[Polly][Codegen] Emit access group metadata.

Emit llvm.loop.parallel_accesses metadata instead of
llvm.mem.parallel_loop_access. The latter is deprecated because it
assumes that LoopIDs are persistent, which they are not.
We also emit parallel access metadata for all surrounding parallel
loops, not just the innermost parallel.

GitOrigin-RevId: b85c98b4c5734b8570e1392fb15d2f9fc2581d6e
diff --git a/include/polly/CodeGen/IRBuilder.h b/include/polly/CodeGen/IRBuilder.h
index fb5d14a..94b8643 100644
--- a/include/polly/CodeGen/IRBuilder.h
+++ b/include/polly/CodeGen/IRBuilder.h
@@ -100,7 +100,7 @@
   /// All loops currently under construction.

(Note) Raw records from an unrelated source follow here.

Computed values

At the r²SCAN+rVV10 with HSE06 band edges level, a vacant Te site in Te2SO7 [Pmn21, no. 31] (at the chemical potential limit most favorable to the defect) (remark: further charges may be stable; The perfect crystal gains by a distortion that a defect or a carrier set off in another calculation, so it is probably unstable at 0 K, and these numbers are for the undistorted form) shows an energy of defect formation with the Fermi level at the gap centre of 1.18 eV.
According to r²SCAN with HSE06 band edges, a substitutional Fe dopant in Ge (at the chemical potential limit most favorable to the defect) (remark: further charges may be stable) has an energy of defect formation with the Fermi level at the gap centre of 1.95 eV.
At the r²SCAN with HSE06 band edges level, C substituting for N in Ag3NSeO3 [R3c, no. 161] (Δμ from equilibrium with the host's decomposition products) shows an energy of defect formation with the Fermi level at the gap centre of 4.14 eV.
At the r²SCAN+rVV10 with HSE06 band edges level, Li substituting for Cd in ordered Cd0.5Zn0.5Te [R3m, no. 160] (at the chemical potential limit most favorable to the defect) shows an energy of defect formation with the Fermi level at the gap centre of -0.01 eV.
At the r²SCAN with HSE06 band edges level, Sn substituting for Zr in ferroelectric orthorhombic ZrO2 (at the chemical potential limit most favorable to the defect) (remark: further charges may be stable) shows an energy of defect formation with the Fermi level at the gap centre of 0.62 eV.
At the r²SCAN with HSE06 band edges level, Ba substituting for K in KZn4P3 [R-3m, no. 166] (at the chemical potential limit most favorable to the defect) (remark: further charges may be stable) shows an energy of defect formation with the Fermi level at the gap centre of 0.71 eV.
At the r²SCAN with HSE06 band edges level, La substituting for Pb in Pb2(SO4)F2 [C2/c, no. 15] (at the chemical potential limit most favorable to the defect) (remark: further charges may be stable) shows an energy of defect formation with the Fermi level at the gap centre of 0.47 eV.
According to r²SCAN with HSE06 band edges, H at an interstitial site in Ag2MgGeS4 [I-4, no. 82] (at the chemical potential limit most favorable to the defect) has an energy of defect formation with the Fermi level at the gap centre of 1.37 eV.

   llvm::SmallVector<llvm::Loop *, 8> ActiveLoops;
 
-  /// Metadata pointing to parallel loops currently under construction.
+  /// Access groups for the parallel loops currently under construction.
   llvm::SmallVector<llvm::MDNode *, 8> ParallelLoops;
 
   /// The alias scope domain for the current SCoP.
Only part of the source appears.